The garment supply chain is very different from the electronics supply chain I wrote about last week. For one thing, we consumers have power in this sector, through being informed (reading labels about where products are sourced, for example), through boycotts & substitutions (substituting Kik’s products with second-hand jeans or those of brands with a proven commitment to ethical sourcing), and also through exercising common sense. If you see never-worn jeans selling for less than €20 (or even €50!), that should set off alarm bells that should, at the very least, prompt you to make supply chain inquiries.
We’ll follow the investigations into what happened in Karachi and keep you updated as more details emerge. But what might we learn from it at this stage?
We must be skeptical about private certifications. This is particularly so where ‘audits’ are conducted on a ‘prior warning’ basis by for-profit firms operating under standards set, and accreditation given, by private standards bodies, no matter how ‘human rights friendly’ they appear. Certifications obtained through such a structure must not be used as get out of jail free card for buyer companies whose supply chains are implicated in human rights violations.

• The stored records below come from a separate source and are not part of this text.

First-principles data

According to HSE, ordered In<sub>0.5</sub>Ga<sub>0.25</sub>Al<sub>0.25</sub>Te [C2] (remark: without LO-TO splitting) has a highest-frequency Γ mode without LO–TO splitting of 319 cm⁻¹.
According to PET-MAD-S 1.6 (machine-learned potential), InV<sub>4</sub>MgN<sub>2</sub> [P-6m2] (remark: without LO-TO splitting) has a highest-frequency Γ mode without LO–TO splitting of 578 cm⁻¹.
According to r²SCAN, K<sub>3</sub>H<sub>2</sub>Cl [P-3m1] (remark: without LO-TO splitting) has a highest-frequency Γ mode without LO–TO splitting of 737 cm⁻¹.
According to PET-OMAD-S (machine-learned potential), Au<sub>2</sub>NbTaLa [I-4m2] (remark: without LO-TO splitting) has a highest-frequency Γ mode without LO–TO splitting of 183 cm⁻¹.
According to r²SCAN, SnAg<sub>2</sub>Mg [P4/mmm] (remark: without LO-TO splitting) has a highest-frequency Γ mode without LO–TO splitting of 224 cm⁻¹.
At the vdW-DF-cx level, SrMgHgN2 [I4mm] (remark: without LO-TO splitting) shows a highest-frequency Γ mode without LO–TO splitting of 630 cm⁻¹.
At the r²SCAN level, PbCd3Te4 [Cm] (remark: without LO-TO splitting) shows a highest-frequency Γ mode without LO–TO splitting of 154 cm⁻¹.
According to rigid-ion Morse (force field), rhombohedral tricalcium silicate [R3m] (remark: without LO-TO splitting) has a highest-frequency Γ mode without LO–TO splitting of 972 cm⁻¹.
According to GGA-PBEsol, GaCdRhIr [F-43m] (remark: without LO-TO splitting) has a highest-frequency Γ mode without LO–TO splitting of 213 cm⁻¹.
At the PET-OMAD-S (machine-learned potential) level, PbZn3Se3Te [Pmm2] (remark: without LO-TO splitting) shows a highest-frequency Γ mode without LO–TO splitting of 209 cm⁻¹.
At the HSE06+D3(BJ) level, Ca<sub>2</sub>GeI<sub>6</sub> [R-3m] (on the lattice of Sr2GeI6) (remark: without LO-TO splitting) shows a highest-frequency Γ mode without LO–TO splitting of 226 cm⁻¹.
According to r²SCAN, CoSc<sub>4</sub> [I4/m] (+0.5% biaxial strain in the (100) plane) (remark: without LO-TO splitting) has a highest-frequency Γ mode without LO–TO splitting of 234 cm⁻¹.
According to HSE, Z phase (CrNbN) (+1% uniaxial strain along [001]) (remark: without LO-TO splitting) has a highest-frequency Γ mode without LO–TO splitting of 597 cm⁻¹.
According to PET-OMat-S (machine-learned potential), Ti<sub>4</sub>GePN<sub>2</sub> [P-6m2] (remark: without LO-TO splitting) has a highest-frequency Γ mode without LO–TO splitting of 537 cm⁻¹.
According to optPBE-vdW, Cu<sub>3</sub>AuPd<sub>2</sub> [P4/mmm] (remark: without LO-TO splitting) has a highest-frequency Γ mode without LO–TO splitting of 198 cm⁻¹.
According to HSE, SnNi [P6<sub>3</sub>/mmc] (on the lattice of PtSn) (remark: without LO-TO splitting) has a highest-frequency Γ mode without LO–TO splitting of 157 cm⁻¹.
According to GGA-PBEsol, Ga<sub>2</sub>AlAsBi<sub>2</sub> [P3m1] (remark: without LO-TO splitting) has a highest-frequency Γ mode without LO–TO splitting of 335 cm⁻¹.
According to optB88-vdW, HOF [P2<sub>1</sub>2<sub>1</sub>2<sub>1</sub>] (remark: without LO-TO splitting) has a highest-frequency Γ mode without LO–TO splitting of 2988 cm⁻¹.
At the r²SCAN level, AuNb<sub>4</sub> [C2/m] (remark: without LO-TO splitting) shows a highest-frequency Γ mode without LO–TO splitting of 214 cm⁻¹.
According to r²SCAN, Pt3Ni2Ag [P4/mmm] (remark: doubtful; without LO-TO splitting) has a highest-frequency Γ mode without LO–TO splitting of 242 cm⁻¹.
At the PET-OMat-S (machine-learned potential) level, Cd3SSeTe [Imm2, #44] (remark: without LO-TO splitting) shows a highest-frequency Γ mode without LO–TO splitting of 232 cm⁻¹.
According to r²SCAN, ceria (CeO2) [Fm-3m] (+0.75% uniaxial strain along [001]) (remark: without LO-TO splitting) has a highest-frequency Γ mode without LO–TO splitting of 437 cm⁻¹. In experiments on unstrained CeO2 (fluorite, Fm-3m), the highest zone-centre phonon is 465 cm⁻¹.
According to PET-OMat-S (machine-learned potential), TiMnMo [Imma] (remark: without LO-TO splitting) has a highest-frequency Γ mode without LO–TO splitting of 363 cm⁻¹.
At the vdW-DF-C09 level, Bi<sub>2</sub>In<sub>2</sub>AuAg [F222] (remark: without LO-TO splitting) shows a highest-frequency Γ mode without LO–TO splitting of 160 cm⁻¹.
At the r²SCAN level, CdBeGe<sub>2</sub>As<sub>4</sub> [I-4] (-1% uniaxial strain along [001]) (remark: without LO-TO splitting) shows a highest-frequency Γ mode without LO–TO splitting of 470 cm⁻¹.
According to GGA-PBEsol, Ni<sub>2</sub>BaP<sub>2</sub> [I4/mmm] (at 4.5 GPa) (remark: without LO-TO splitting) has a highest-frequency Γ mode without LO–TO splitting of 359 cm⁻¹.
At the GGA-PBEsol level, In<sub>2</sub>PBi [I-42d] (remark: without LO-TO splitting) shows a highest-frequency Γ mode without LO–TO splitting of 300 cm⁻¹.
According to r²SCAN, rhombohedral antimony (-1% biaxial strain in the (11-20) plane) (remark: without LO-TO splitting) has a highest-frequency Γ mode without LO–TO splitting of 157 cm⁻¹. When unstrained Sb (A7 (Sb-I), R-3m) is measured, the highest zone-centre phonon is 149.8 cm⁻¹ (300 K, Raman spectroscopy).
According to PET-OMAD-S (machine-learned potential), Al<sub>2</sub>Ga<sub>3</sub>NSb<sub>4</sub> [R3m] (remark: without LO-TO splitting) has a highest-frequency Γ mode without LO–TO splitting of 576 cm⁻¹.
According to GGA-PBEsol, CuCoY<sub>2</sub>C [P4/mmm] (remark: without LO-TO splitting) has a highest-frequency Γ mode without LO–TO splitting of 837 cm⁻¹.
According to rVV10, Zr<sub>2</sub>NbS<sub>3</sub>Te<sub>3</sub> [Cm] (remark: without LO-TO splitting) has a highest-frequency Γ mode without LO–TO splitting of 307 cm⁻¹.
At the LDA level, hexagonal diamond silicon (remark: without LO-TO splitting) shows a highest-frequency Γ mode without LO–TO splitting of 508 cm⁻¹. Experimentally, it has a highest zone-centre phonon of 516 cm⁻¹ (4-layer polytype, powder, Raman at room temperature).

Above all, that we need to demand transparency and accountability in the social certification industry. What is the relationship among Western companies (like Kik), overseas suppliers (like Ali Enterprises), auditors (like RINA) and standards developers (like SAI)? Who pays for their services? What are their terms of payment? What is involved in the accreditation process? How are site audits conducted? By whom are they conducted?
Can we really allow companies to rely on private, for-profit actors to independently and accurately report on local work conditions?